A cornice, coming from the Italian word meaning ledge, is an overhanging edge of snow on a mountain ridge. A cornice is an illusion of safety and solidity.
Winds blow snow up and over the crest of a mountain, building out horizontally with nothing but air below. It is in that illusion of knowing that part of that pull, a tug towards knowing and experiencing that which doesn’t want to be known and illuminating a truth.
Which I suppose is the same reason I choose to write about mourning.
Grief and cornices are a matter of perspective as so much of mourning and mountaineering are.
An alpinist will often not know that she is atop a cornice until the crack and tumble of the snowy illusion has already happened.
A mourner will often not know that she is atop the cracking ledge of grief until the crack and tumble of the illusion of normalcy and happiness has already tumbled down.
A mountain can look entirely different based on the perspective you have of it. It may look ominous and unattainable from an alpine valley.

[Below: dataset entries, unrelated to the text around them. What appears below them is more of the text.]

Calculated properties

At the HSE06 hybrid DFT level, MgInGaF6 (space group Pnma) shows a theoretical minimum direct band gap of 5.15 eV and a theoretical E_gap with SO coupling of 5.08 eV.
At the r2SCAN meta-GGA level, SrB5C2N3 (space group Cmcm) shows a net magnetic moment μ of 0.00 Bohr magnetons per atom.
At the r2SCAN meta-GGA level, tetragonal AcRhGe₃ (space group I4mm) shows a theoretical band-gap energy of 0.00 eV.
At the r2SCAN+rVV10 level, the (111) surface of Rb2VSe3 (space group Cmcm) shows a γ_surf of 0.27 J/m².
According to r2SCAN+rVV10, orthorhombic Ba₂HfSe₄ (space group Cmce) has a net magnetic moment μ of 0.00 Bohr magnetons per atom.
At the r2SCAN meta-GGA level, triclinic Na₃SrTaO₅ (space group P1̄) shows an E_f of -2.59 eV/atom.
According to r2SCAN meta-GGA, TiTaC (space group R-3m) has a bulk elastic modulus of 196 GPa.
According to HSE06 with spin-orbit coupling where it matters, at 300 K, rhombohedral SrCdO₂ (space group R3̄m) has a density of states effective mass for electrons mde with the HSE06 hybrid functional of 0.29 m0.
According to r2SCANh, tetragonal Sr₇ZnSn₈O₂₄ (space group P4̄m2) has a mass per unit volume of 6.49 g cm⁻³ and an energy relative to competing phases of 34 meV atom⁻¹.
At the r2SCAN meta-GGA level, trigonal Ga₂Al₄O₉ (space group P3̄c1) shows a theoretical band-gap energy of 5.54 eV.
According to r2SCAN meta-GGA, monoclinic HfTi₄N₅ (space group C2/m) has a bulk elastic modulus of 278 GPa.
According to r2SCAN meta-GGA, tetragonal RhMo₂O₆ (space group P4₂/mnm) has a net magnetic moment μ of 0.00 Bohr magnetons per atom.
At the r2SCAN meta-GGA level, the (001) surface plane of tetragonal Sr₅In₃ (space group I4/mcm) shows a r2SCAN energy change on adsorption of NH₃ without dissociation of -0.72 eV.
According to r2SCAN meta-GGA, triclinic LiLu₁₅Ti₇WO₄₀ (space group P1) has a bulk elastic modulus of 133 GPa.
At the r2SCAN meta-GGA level, Ge3SbTe2 (space group P3m1) shows an E_f of 0.06 eV/atom.
At the r2SCAN meta-GGA level, rhombohedral RbTaF₆ (space group R3̄) shows a mass per unit volume of 4.87 g cm⁻³ and a cohesion energy of 5.27 eV/atom.
According to DFT-LDA, CuAuAl (space group I4mm) has a V/N of 13.8 Å³ per atom.
According to the study of a defect (r2SCAN, along one configuration coordinate), a substitutional P impurity at the S site in cubic MgZnS₂ (space group F4̄3m) has a room-temperature linewidth of the acceptor emission band of 0.44 eV and a Huang-Rhys factor of the defect of 21.7.
According to r2SCAN+rVV10, the (120) surface of Cd3BeTe4 (space group Pmn21) has a γ_surf of 0.37 J/m².
According to DFT (PBEsol), CsNbTeO6 (space group Imma) has an E_f of -1.96 eV/atom.
According to r2SCAN meta-GGA, cubic LuSc₂WRu₄ (space group Fd3̄m) (species: O2) has an exothermicity of the O₂ uptake reaction of 11.73 eV per molecule and an O₂ mass uptake (step 1) of 0.9 %.
At the r2SCAN meta-GGA level, rhombohedral Ti₅Pt₂C₄ (space group R3̄m) shows a V/N of 11.8 Å³ per atom.
At the r2SCAN meta-GGA level, the (011̄2) surface plane of rhombohedral TiTaN₃ (space group R3c) shows a γ_surf of 1.48 J/m².
At the r2SCAN meta-GGA level, trigonal Pb₂PoO₆ (space group P3̄1m) shows a V/N of 14.3 Å³ per atom.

{"formula": "Ru2Si", "sg": "No. 62", "case": "r2SCAN structure, axes b < a < c", "xc": "r²SCAN", "ballistic conductance per area (across the (001) plane) [×10¹⁵ S/m²]": 0.544, "ballistic conductance per area (across the (100) plane) [×10¹⁵ S/m²]": 0.501, "ballistic conductance per area (across the (010) plane) [×10¹⁵ S/m²]": 0.754, "ballistic conductance per area (across the (110) plane) [×10¹⁵ S/m²]": 0.656, "ballistic conductance per area (across the (101) plane) [×10¹⁵ S/m²]": 0.547, "ballistic conductance per area (across the (011) plane) [×10¹⁵ S/m²]": 0.698}
{"formula": "a-InGaZnO4 obtained at a quenching rate of 3 K ps⁻¹", "case": "O atom (bonded to 1 In, 1 Ga and 2 Zn at 1.87 to 2.20 Å), defect-free, quenched sample 7", "xc": "HSE06 on r2SCAN geometries", "remark": "such values missed their lab check; a learned potential made the glass", "quadrupole coupling C_Q of ¹⁷O [MHz]": -2.95}
{"formula": "epitaxial Nb strained to the in-plane lattice of W(110)", "xc": "rev-vdW-DF2", "remark": "the same calculation in r2SCAN+rVV10 missed its lab check on wetting", "energy per atom to add monolayer 1 from the unstrained bulk metal (negative if it wets) [eV]": -0.55, "energy per atom to add monolayer 2 from the unstrained bulk metal [eV]": -0.09, "energy per atom to add monolayer 3 from the unstrained bulk metal [eV]": 0.03, "change in surface energy from the first monolayer, against the bulk metal [J/m²]": -1.23, "energy per atom to bury the first monolayer under the substrate's top layer [eV]": 0.34}
{"formula": "CuAu-ordered GaAlAs2", "sg": "P-4m2", "case": "Si on Ga's site, an ordered alloy", "xc": "r2SCAN with HSE06 band edges", "remark": "this method missed its lab check", "highest stable charge [e]": 1, "lowest stable charge [e]": 0.00}
{"formula": "[MoF(H2O)5]2+ cation in aqueous media", "case": "octahedral, quartet", "xc": "B3LYP-D4/C-PCM with no outer waters", "O-H bond length of the most positive H [Å]": 0.974, "zero-point energy [kJ/mol]": 330.1, "coordination number of Mo": 6}
{"formula": "bare Ru(10-10) surface", "case": "reaction SiMe3(NMe2) → C5H14NSi* + H* (by C-H scission; SiMe3(NMe2) = (dimethylamino)trimethylsilane), 0.92 nm² cell", "xc": "r2SCAN+rVV10", "remark": "r2SCAN+rVV10's magnetism here may be an artefact", "Bader charge of the reacting C atom at the transition state [e]": -0.95, "Bader charge of the reacting H atom at the transition state [e]": -0.04}
{"formula": "gaseous SeEtF", "case": "name: ethylfluoroselenium", "xc": "ωB97M-V without VV10//ωB97X-D3(BJ)", "remark": "not checked against measurements", "mean static electronic polarizability [Å³]": 8.16}
{"formula": "a-Si3N4 with 4.3 NH2/nm² and 4.3 NH/nm²", "case": "reaction [C5HF6O2]* + RuO4 → [C5HF6O2]O2RuO2* at a full inhibitor layer of hexafluoroacetylacetone (enol) (bound by Hhfac + NH2* → C5HO2F6* + NH3; 1.7 per nm²), less one molecule per cell,, 1.16 nm² cell, gas at 10 Pa", "xc": "transition-state theory on r2SCAN+rVV10", "remark": "not checked against measurements; its edge-sharing tetrahedra may be unusually reactive; one patch of a glass that a learned potential made; the product can fall back, so it assumes a further step that takes 1 s; the slab has a lower form; with estimated vibrations", "log10 of the net rate per site in s⁻¹, ignoring competing reactions (150 °C)": 0.7, "log10 of the net rate per site in s⁻¹, ignoring competing reactions (250 °C)": 0.6, "log10 of the net rate per site in s⁻¹, ignoring competing reactions (350 °C)": -0.7}
{"formula": "a-Ga2O3", "case": "Ga atom (bonded to 5 O; 2.42 Å from the defect) at an O vacancy (charge +2; the missing O was bonded to 3 Ga; nearest metals Ga at 2.3 Å, Ga at 2.4 Å, Ga at 2.7 Å, Ga at 3.0 Å and Ga at 3.3 Å)", "xc": "HSE06 on r2SCAN geometries", "remark": "such values missed their lab check; a learned potential made the glass; the sign means little, as η is near 1", "quadrupole coupling C_Q of ⁷¹Ga [MHz]": 17.1}
{"formula": "Pt5/Ag(111)", "case": "lowest form found, unreacted with the surface", "xc": "r2SCAN+rVV10", "remark": "this method missed its lab check; a larger cell may hold a lower, longer shape; rests on an intact structure that is metastable against reacting with the surface", "binding energy per atom against isolated adatoms (positive if bound) [eV]": 0.84, "energy to detach one atom as an isolated adatom [eV]": 1.36, "energy per atom relative to the bulk metal [eV]": 1.22, "binding energy per atom against free atoms (positive if bound) [eV]": 4.89, "energy to split into adsorbed clusters of 3 and 2 atoms [eV]": 1.71}
{"formula": "tetragonal (P42/nmc) Hf0.5Zr0.5O2 with Sc on 3.12% of the cation sites and P on 3.12% of the cation sites", "case": "stress-free, one quasi-random Hf15Zr15ScPO64 cell", "xc": "r2SCAN+rVV10", "volume per cation site [Å³]": 33.16}
{"formula": "amorphous oxide with a metal composition of In:Ga:Zn = 10:1:1", "case": "hydroxyl's O at interstitial H (charge +1)", "xc": "HSE06 on r2SCAN geometries", "remark": "such values missed their lab check; a learned potential made the glass; some sites aren't minima in HSE06; some sites include a lasting rearrangement of the glass", "size of the quadrupole coupling C_Q of ¹⁷O (mean over the 7 sites where it's bonded to 3 In) [MHz]": 5.19}
{"formula": "reaction Ti(N(CH3)2)2(NH)* + H* → Ti(N(CH3)2)(NH)* + HN(CH3)2* on N/Ti-terminated TiN(100)", "xc": "RPBE//rev-vdW-DF2", "remark": "this method puts whole depositions too far uphill", "reaction energy (each species adsorbed separately) [eV]": 0.51}
{"formula": "Pd2Tl", "sg": "No. 62", "case": "r2SCAN structure, axes b < a < c", "xc": "r2SCAN + Boltzmann transport with a constant mean free path", "remark": "not checked against measurements", "transverse orbital magnetoresistance Δρ/ρ (averaged over three axes, with field times mean free path at 100 T nm) [%]": 2.4, "transverse orbital magnetoresistance Δρ/ρ (averaged over three axes, with field times mean free path at 1000 T nm) [%]": 52, "longitudinal orbital magnetoresistance Δρ/ρ (averaged over three axes, with field times mean free path at 100 T nm) [%]": 1.6, "longitudinal orbital magnetoresistance Δρ/ρ (averaged over three axes, with field times mean free path at 1000 T nm) [%]": 31}
{"formula": "bare MgO(100)", "case": "surface Mg atom (bonded to 5 O, and to Cl of the adsorbate; level with the adsorbate-free surface's top heavy atom) beside intact adsorbed SiMe3Cl, coverage 0.71 per nm²", "xc": "r2SCAN+rVV10", "remark": "at best metastable, as a reacted form is lower", "shortest bond length Mg-O [Å]": 2.10, "longest bond length Mg-O [Å]": 2.13, "bond length Mg-Cl (to the adsorbate) [Å]": 2.82}
{"formula": "gas-phase ion-pair formation e⁻ + SnHEt2 → SnHEt⁻ + C2H5⁺ + e⁻", "xc": "ωB97M-V//ωB97X-D3(BJ)", "remark": "not checked against measurements", "thermochemical threshold energy at 0 K [eV]": 8.58}
{"formula": "zircon-type HfO4Si", "case": "ruthenium at an interstitial site", "xc": "r2SCAN with HSE06 band edges", "remark": "a lower state may be missing; less sure for a partly filled d or f shell; a charge may not be stable; the host's gap may be too narrow", "transition level above valence band (+2/+1) [eV]": 3.91, "transition level below conduction band (+2/+1) [eV]": 3.33, "transition level above valence band (+1/0) [eV]": 4.12, "transition level below conduction band (+1/0) [eV]": 3.13}
{"formula": "cubic Laves phase Be2Cu", "case": "r2SCAN structure", "xc": "LAK", "ballistic conductance per area (across the (001) plane) [×10¹⁵ S/m²]": 0.569, "ballistic conductance per area (across the (110) plane) [×10¹⁵ S/m²]": 0.557, "ballistic conductance per area (across the (111) plane) [×10¹⁵ S/m²]": 0.549}
{"formula": "gaseous SiH(OEt)3", "case": "name: triethoxysilane", "xc": "ωB97M-V without VV10//ωB97X-D3(BJ)", "dipole moment [D]": 1.56}
{"formula": "gas-phase reaction [Ca(OEt)2]2 → 2 Ca(OEt)2", "xc": "ωB97M-V//PBE0-D3(BJ)", "remark": "not checked against measurements", "dissociation enthalpy at 298 K [kJ/mol]": 241.2, "Gibbs energy of reaction at 298 K and 1 bar [kJ/mol]": 176, "Gibbs energy of reaction at 500 K and 1 bar [kJ/mol]": 129, "Gibbs energy of reaction at 700 K and 1 bar [kJ/mol]": 82}
{"formula": "reaction Ru(dmbd)(CO)2* → Ru(dmbd)(CO)* + CO* on Ru/Si-terminated CsCl-type RuSi(110)", "case": "dmbd: 2,3-dimethylbutadiene", "xc": "RPBE//rev-vdW-DF2", "activation barrier from the adsorbed reactant [eV]": 0.17}
{"formula": "gaseous BCl3(NCMe)", "case": "name: (acetonitrile)trichloroboron", "xc": "ωB97M-V//ωB97X-D3(BJ)", "C 2p share of the extra electron's orbital in the relaxed anion [%]": 41, "N 2p share of the extra electron's orbital in the relaxed anion [%]": 31, "C 2s share of the extra electron's orbital in the relaxed anion [%]": 11, "H 1s share of the extra electron's orbital in the relaxed anion [%]": 5, "share of the extra electron's orbital in the relaxed anion that lies outside the free atoms' occupied shells [%]": 8, "root-mean-square radius of the extra electron's orbital in the relaxed anion [Å]": 1.7}
{"formula": "a free-standing (110) film of 10 cation layers cut from rock salt (Fm-3m) AlN", "case": "bare", "xc": "r2SCAN+rVV10", "remark": "not checked against measurements", "surface stress along the cell's 2.85 Å edge (positive if tensile) [N/m]": -8.64, "surface stress perpendicular to the cell's 2.85 Å edge (positive if tensile) [N/m]": 10.99, "magnitude of the shear surface stress along the cell's 2.85 Å edge [N/m]": 0.01}
{"formula": "θ-TaN", "sg": "P-6m2", "xc": "r2SCAN + Boltzmann transport", "remark": "this method missed its lab check", "electron mean free path at 295 K, as ρλ over the phonon-limited resistivity (along a) [nm]": 73.5, "electron mean free path at 295 K, as ρλ over the phonon-limited resistivity (along c) [nm]": 86.2, "current-weighted electron mean free path at 295 K (along a) [nm]": 107, "current-weighted electron mean free path at 295 K (along c) [nm]": 121}
{"formula": "gaseous Mo(OH)3", "case": "name: trihydroxomolybdenum", "xc": "B2GP-PLYP-D3(BJ)//ωB97X-D3(BJ)", "remark": "the doublet is spin-contaminated, so the true gap may differ much", "electronic energy of the doublet relative to the quartet [eV]": 0.62}
{"formula": "SiOCH model surface of methylated a-SiO2 (2.8 Si-CH3/nm², 1.4 OH/nm²)", "case": "reaction Ru(chd)(CO)3 → Ru(chd)(CO)2* + CO (Ru(chd)(CO)3 = tricarbonyl(1,3-cyclohexadiene)ruthenium), 1.45 nm² cell, gas at 10 Pa", "xc": "transition-state theory on rev-vdW-DF2//r2SCAN+rVV10", "remark": "this method missed its lab check on sticking probabilities; one patch of a glass that a learned potential made; the slab may have a lower form; with estimated vibrations", "log10 of the net rate per site in s⁻¹, ignoring competing reactions (150 °C)": -13.5, "log10 of the net rate per site in s⁻¹, ignoring competing reactions (250 °C)": -11.2, "log10 of the net rate per site in s⁻¹, ignoring competing reactions (350 °C)": -9.6, "log10 of the net rate per site in s⁻¹, ignoring competing reactions (450 °C)": -8.4}
{"formula": "amorphous oxide with a metal composition of In:Ga:Zn = 5:1:3", "case": "O atom (bonded to 3 In and 1 Zn; 3.84 Å from the defect) at interstitial H (charge -1; as a hydroxyl; nearest metals In at 2.4 Å, In at 2.6 Å, In at 2.6 Å, Ga at 2.7 Å and In at 3.0 Å)", "xc": "HSE06 on r2SCAN geometries", "remark": "such values missed their lab check; a learned potential made the glass; the structure isn't a minimum in HSE06; it may ionize in a larger cell; metals trap two of the electrons, and in HSE06 such forms are almost never as stable as charge +1", "quadrupole coupling C_Q of ¹⁷O [MHz]": -2.00}
{"formula": "GaN", "sg": "No. 186", "case": "ordered substitutional alloy with In occupying 1/4 of the Ga sites, wurtzite structure, neutral Ga3InN4 cell of symmetry P3m1, In fills whole (0001) planes, in tension along [0001], other stresses relaxed", "xc": "PBEsol", "true tensile stress (at 1% tensile strain) [GPa]": 3.04, "true tensile stress (at 2.5% tensile strain) [GPa]": 7.62, "true tensile stress (at 5% tensile strain) [GPa]": 15.0, "true tensile stress (at 7.5% tensile strain) [GPa]": 21.5, "true tensile stress (at 10% tensile strain) [GPa]": 26.9, "true tensile stress (at 12.5% tensile strain) [GPa]": 30.4}
{"formula": "HfO4Zr", "sg": "No. 4", "case": "phosphorus at an interstitial site, an ordered alloy", "xc": "DD-RSH-CAM", "remark": "the guest may have taken a host atom's site", "distance from the P atom to its nearest neighbour, Hf (charge -3) [Å]": 2.39}
{"formula": "amorphous oxide with a metal composition of In:Ga:Zn = 2:2:1", "case": "O atom (bonded to 1 In, 1 Ga and 2 Zn; 3.70 Å from the defect) at interstitial H (charge -1; as a hydroxyl; nearest metals Zn at 2.4 Å, In at 2.7 Å, In at 2.8 Å, Ga at 2.9 Å and In at 3.1 Å)", "xc": "r²SCAN", "remark": "such values missed their lab check; a learned potential made the glass; metals trap two of the electrons, and in HSE06 such forms are almost never as stable as charge +1", "quadrupole coupling C_Q of ¹⁷O [MHz]": 3.84, "field-gradient asymmetry η": 0.56}
{"formula": "Hf0.5Zr0.5O2:La (Pca2₁, 6.25% cation-site substitution, 1.56% of O sites vacant for charge balance)", "case": "clamped to the polar phase's (001) plane at +2% biaxial strain, in its own lowest orientation, one quasi-random Hf15Zr15La2O63 cell", "xc": "PBEsol", "remark": "not checked against measurements", "energy relative to the polar Pca21 film [meV per formula unit]": -13.7}
{"formula": "N_O in a-In2O3", "case": "at an O site originally bonded to In at 2.07 Å, In at 2.08 Å, In at 2.14 Å", "xc": "HSE06 (relaxed in HSE06)", "remark": "a learned potential made the glass; not checked against measurements, and a related check on crystals missed; one site in one model", "effective correlation energy U [eV]": 0.49}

A mountaineer may do hard physical work, tundraneering up a steep slope with an eye trained on the highest point, only to realise they’ve only reached a false summit. A false summit appears to be the pinnacle of a peak, but it’s only when an alpinist has crested that pinnacle do they realise they have further to go.
There are at least four false summits on Square Top, depending on how you approach it. Out of shape, not accustomed to the thin air, and totally naïve in terms of what to expect, the false summits had a huge psychological effect on me. I kept staring at them as I leaned on my trekking poles, counting my steps. ‘Fifty steps and then you can take a break’, I’d convince myself.
I’d crest what I thought was the summit and realise that there was more — what felt like a lot more — to go. Normally, I think I’d have gathered up my pride and turned around; clouds were rolling in and there was still no sight of the real summit. But this place was special, I went there to be close to my dad, to be in a place that he had a real reverence for. I think what kept tugging me up that day was knowing how proud he would have been if I’d called him from the summit, looking down on Naylor Lake, at the cabin he spent solitary months in.